GitLab Package Registry as NuGet Registry
Your packages are chilling not so far from your repos.

It can be helpful to organize your development flow with NuGet packages, but then you need to figure out where to store them. Unless you want them to be publicly available, you would like to store them in some private registry. There are various options for hosted and self-hosted registries, but if you already use GitLab for your codes, it is worth checking out the GitLab Package Registry.

Setup

The package registry is available for standalone projects and projects within groups. Keep in mind that if your project belongs to a group, then packages published to the project-level registry will also be available across the group but only to the members of the project. If you have projects A and B belonging to the same group and you want the members of project B to access the registry of project A, then you should grant those members access to project A as well.

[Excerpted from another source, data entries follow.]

| formula | symmetry | case | theory | remark | result | lab value |
|---|---|---|---|---|---|---|
| SiGe | P2$_{1}$, monoclinic | H$_\text{i}$ (q = 0) center, 32-atom supercell, Ge-rich conditions | DFT-LDA | doubtful: it includes the strain energy of another functional's geometry | formation energy 1.1 eV | - |
| (11$\bar{2}$0) In$_{4}$AlAs$_{2}$Sb$_{3}$ surface | R3m, rhombohedral | 4.5 Å thick film | DFT (PBE) | - | electron affinity 3.7 eV | - |
| Fe2SeTe | P-6m2 | (11-20) surface, 5.8 Å film | DFT (PBEsol) | - | surface energy 0.9 J/m2 | - |
| (11$\bar{2}$0) IrCoSi$_{4}$ surface | R$\bar{3}$m, rhombohedral | 3.9 Å thick film | DFT (PBE) | - | work function 4.8 eV | - |
| TiCu | P-6m2 | (11-20) surface, 5.4 Å film | DFT (PBEsol) | - | density of states within about 0.2 eV of the Fermi level 1.340 states/eV per atom | - |
| CsBe$_{2}$BO$_{3}$F$_{2}$ | R32, rhombohedral | N$_\text{O}$ center, 1 of 12 replaced | r2SCAN meta-GGA | - | theoretical widest gap near the Fermi level 3.734 eV; theoretical gap between filled and empty levels 2.369 eV | undoped CsBe2BO3F2 (R32): optical gap 8.23 eV (UV absorption edge) |
| (0001) hexagonal WSi$_{2}$ surface | P6$_{2}$22, hexagonal | 11.1 Å thick film | DFT-LDA | doubtful: it includes the strain energy of another functional's geometry | surface energy 2.4 J/m2 | - |
| HfTiSi$_{4}$ | Amm2, orthorhombic | V$_\text{Ti}$ (q = 0) center, 30-atom host supercell, chemical potentials taken from the elemental phases | MACE-MPA-0 (machine-learned potential) | - | formation energy 3.3 eV | - |
| Li$_{6}$O$_{2}$ClBr | P4/mmm, tetragonal | - | DFT (PBE) | - | lattice constant a 3.936 Å; lattice constant c 7.876 Å | - |
| Mg2ZnO3 | Immm | (001) surface, 9.1 Å film | HSE06 hybrid DFT | - | theoretical smallest direct gap 2.784 eV | - |
| W$_{2}$Mo$_{2}$S$_{7}$Se | Pm, monoclinic | - | PBE+D3(BJ) | - | bulk modulus 62 GPa | - |
| CdZn4Se5 | I-4m2 | (100) surface, 6.2 Å film | DFT-LDA | doubtful: it includes the strain energy of another functional's geometry | surface energy 0.6 J/m2 | - |
| Ga2AlInO6 | R3 | neutral In vacancy, 40-atom cell | DFT (PBE) | - | net spin moment of the cell 2.999 μB; largest spin moment on one atom 0.424 μB | - |
| (0001) ilmenite CdSnO$_{3}$ surface | - | 15.0 Å thick film | vdW-DF-cx | - | electron affinity 4.9 eV | - |
| Y$_{2}$RhZn | P4/mmm, tetragonal | Y$_\text{Zn}$ (q = 0) center, 32-atom host supercell, chemical potentials taken from the elemental phases | SevenNet-0 (machine-learned potential) | - | formation energy 1.5 eV | - |
| HfZrTiN$_{3}$ | Imm2, orthorhombic | V$_\text{N}$ (q = 0) center (site 1 of 3), 30-atom host supercell, chemical potentials taken from the elemental phases | PET-OMAD-S (machine-learned potential) | - | formation energy 3.2 eV | - |
| Cd$_{3}$Hg$_{3}$SSe$_{5}$ | P3m1, trigonal | S$_\text{Hg}$ (q = 0) center (site 2 of 3), 36-atom host supercell, chemical potentials taken from the elemental phases | DFT-LDA | doubtful: it includes the strain energy of another functional's geometry | formation energy 1.9 eV | - |
| (001) MoPt surface | Pmma, orthorhombic | 14.7 Å thick film | DFT (PBEsol) | - | density of states within about 0.2 eV of the Fermi level 0.858 states/eV per atom | - |
| CdZnTe2 | P3m1 | (11-20) surface, 8.8 Å film | r2SCAN+D3(BJ) | - | ionization potential 5.6 eV | - |
| Si$_{5}$C | I$\bar{4}$m2, tetragonal | - | r2SCAN+rVV10 | - | volume 16 Å³/atom | - |
| FeCoPt2 | Pmmm | - | MACE-MPA-0 (machine-learned potential) | without LO-TO splitting | highest zone-center phonon 207 cm-1 | - |
| (110) VPtSi surface | F$\bar{4}$3m, cubic | 4.1 Å thick film | DFT (PBEsol) | doubtful | density of states within about 0.2 eV of the Fermi level 0.486 states/eV per atom; spin polarisation near the Fermi level 29.89 % | - |
| Nb$_{3}$CN$_{2}$ | P$\bar{6}$m2, hexagonal | - | DFT (PBEsol) | - | lattice constant a 2.964 Å; lattice constant c 8.538 Å | - |
| RhCuAl$_{4}$ | I422, tetragonal | V$_\text{Cu}$ (q = 0) center, 24-atom host supercell | TPSS | - | density of states within about 0.4 eV of the Fermi level 0.435 states/eV per atom | - |
| GaAl$_{2}$As$_{3}$ | - | (100)-cut slab, ~8 Å slab cut parallel to {110} of the cubic parent structure, with P occupying the outermost As sites | revPBE | - | ionization potential 5.4 eV | - |
| Pb2ZrTaO6 | P4/mmm | N substituting for O (next to 2 Ta), 8.33% N | r2SCAN meta-GGA | - | density of states within about 0.4 eV of the Fermi level 0.350 states/eV per atom | - |
| 4H(b)-TaSe$_{2}$ | - | 2D sheet, 2 monolayers | r2SCAN+D3(BJ) | - | density of states within about 0.2 eV of the Fermi level 0.643 states/eV per atom | - |
| HfZrNbTe$_{6}$ | - | Br$_\text{Te}$ center (next to 1 Hf and 2 Zr) in a sheet, 1 of 18 replaced | DFT (PBEsol) | doubtful | work function 4.6 eV | - |
| Ta$_{3}$Nb$_{2}$C$_{5}$ | C2/m, monoclinic | V$_\text{C}$ (q = 0) center (site 2 of 3), 30-atom host supercell | revTPSS | - | density of states within about 0.4 eV of the Fermi level 0.345 states/eV per atom | - |
| In3P2Sb | P3m1 | (11-20) surface, 8.7 Å film | DFT-LDA | - | ionization potential 5.1 eV | - |
| B2 IrAl | Pm-3m | neutral Ir-on-Al antisite, 32-atom cell, Al-rich | DFT (PBEsol) | - | formation energy 5.7 eV | - |
| (11$\bar{2}$0) Al$_{2}$PSb surface | P3m1, trigonal | 12.3 Å thick film | RPBE+D3 | - | ionization potential 4.7 eV | - |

DFT results

MS-B86bl gives tetragonal As1 Cu1 O1 Pd1 in P4/nmm a DOS within ~0.2 eV of EF of 0.537 states/eV per atom.
optB88-vdW gives trigonal As2 Bi2 Hf3 Ta1 in P3m1 (constrained to the Hf3ZrBi2As2 lattice) a DOS within ~0.2 eV of EF of 0.393 states/eV per atom.
HSE12s predicts that tetragonal Co5 Si4 W1 in P4/mmm has a DOS within ~0.2 eV of EF of 0.160 states/eV per atom, a degree of spin polarisation around EF of 11.88 % and a highest spin moment of any atom of 1.797 μB.
mBEEF gives hexagonal GdH3 (gadolinium trihydride) in P63/mmc ((0001) in-plane biaxial strain of +2%) a DOS within ~0.2 eV of EF of 0.016 states/eV per atom, a highest spin moment of any atom of 6.846 μB, a strain energy Es of 4.963 meV/atom and an average in-plane stress (tensile positive) of 4.047 GPa.
r2SCAN predicts that hexagonal HfN (hafnium mononitride) in P-62m (remark: doubtful: the average over energy may be far from the value at the Fermi level itself, and can even change the other way) has a DOS within ~0.2 eV of EF of 0.528 states/eV per atom.
r2SCAN gives orthorhombic Cu2 Ni3 Zn3 in Immm (+3% (001) biaxial strain, out-of-plane dimension fixed) a DOS within ~0.2 eV of EF of 0.382 states/eV per atom, a strain energy Es of 24.00 meV/atom and an average in-plane stress (tensile positive) of 10.11 GPa.
PBEsol gives rhombohedral C4 Hf5 O1 in R-3m a DOS within ~0.2 eV of EF of 0.267 states/eV per atom.
SG4 gives Nb2Mo5 in I4/mmm a DOS within ~0.2 eV of EF of 0.539 states/eV per atom.
vdW-DF-cx predicts that hexagonal Mo1 S2 Te2 Ti1 in P-6m2 has a DOS within ~0.2 eV of EF of 0.826 states/eV per atom.
r2SCAN+D3(BJ) gives rhombohedral Ge1 Nb2 Se2 in R-3m a DOS within ~0.2 eV of EF of 0.491 states/eV per atom.
PBEsol predicts that rhombohedral Mo1 N2 Nb1 in R-3m (under an applied pressure of 9 GPa) has a DOS within ~0.2 eV of EF of 0.616 states/eV per atom and a ⟨vF⟩ of 5.713 10⁵ m/s.
LDA gives tetragonal Ni4 Pt1 in I4/m a DOS within ~0.2 eV of EF of 1.564 states/eV per atom, a degree of spin polarisation around EF of -71.21 % and a highest spin moment of any atom of 0.619 μB.
PBEsol predicts that orthorhombic Pd1 Ta4 V1 in Amm2 (uniaxial strain ∥ [100]: +3%) has a DOS within ~0.2 eV of EF of 0.960 states/eV per atom, a strain energy Es of 6.521 meV/atom and an applied uniaxial stress (σ > 0 for tension) of 4.215 GPa.
r2SCAN+rVV10 gives trigonal Mo3 Nb4 V2 in P-3m1 ((0001) in-plane biaxial strain of -2%) a DOS within ~0.2 eV of EF of 1.048 states/eV per atom.
r2SCAN predicts that tetragonal Ag1 Ba1 H1 O1 in P4/nmm has a DOS within ~0.2 eV of EF of 0.087 states/eV per atom.
HSE12s predicts that hexagonal In1 Sr1 in P63/mmc (remark: doubtful) has a DOS within ~0.2 eV of EF of 0.482 states/eV per atom.
PBEsol predicts that orthorhombic Ge1 Ta1 V1 in Imma (uniaxial strain ∥ [100]: -2.4%) has a DOS within ~0.2 eV of EF of 0.706 states/eV per atom, a strain energy Es of 6.237 meV/atom and an applied uniaxial stress (σ > 0 for tension) of -5.770 GPa.
mBEEF gives orthorhombic B1 Pt2 in Pnnm (under an applied pressure of 8 GPa) a DOS within ~0.2 eV of EF of 0.242 states/eV per atom.
PBEsol gives tetragonal WP (tungsten phosphide) in I41md a DOS within ~0.2 eV of EF of 0.529 states/eV per atom and a ⟨vF⟩ of 4.828 10⁵ m/s.
mTASK predicts that orthorhombic Ir4 Li1 Mg1 Sn4 in Pmm2 ((001) in-plane biaxial strain of +1.5%) has a DOS within ~0.2 eV of EF of 0.377 states/eV per atom.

As of February 2025, at the time of writing this post, GitLab does not support publishing NuGet packages to a group-level registry. So, if you want to share a package across multiple projects in a group, you must publish it to a specific project’s registry and configure access accordingly.

The package registry is enabled by default unless you have a self-hosted GitLab and the administrator disables it. And if it is enabled, you can find it under ‘Deploy’ on the left menu.

Publish

The very first step is to pack the package before the build. For old-style .csproj files, we have to use nuget pack, but let’s assume we have a modern fancy SDK-styled project. Also, I like to put the packages into a separate folder to make things clean and not bother looking for a proper bin\Release\net9.0\whatever folder:

build_and_test:
  script:
    - dotnet restore
    - dotnet build --configuration Release --no-restore
    - dotnet test --configuration Release --no-build --verbosity normal
    - dotnet pack --configuration Release --no-build --output ./nupkg
  artifacts:
    paths:
      - nupkg/

Of course, you can use different build configurations and other parameters, but ultimately, we want our package to appear in the job’s artifacts.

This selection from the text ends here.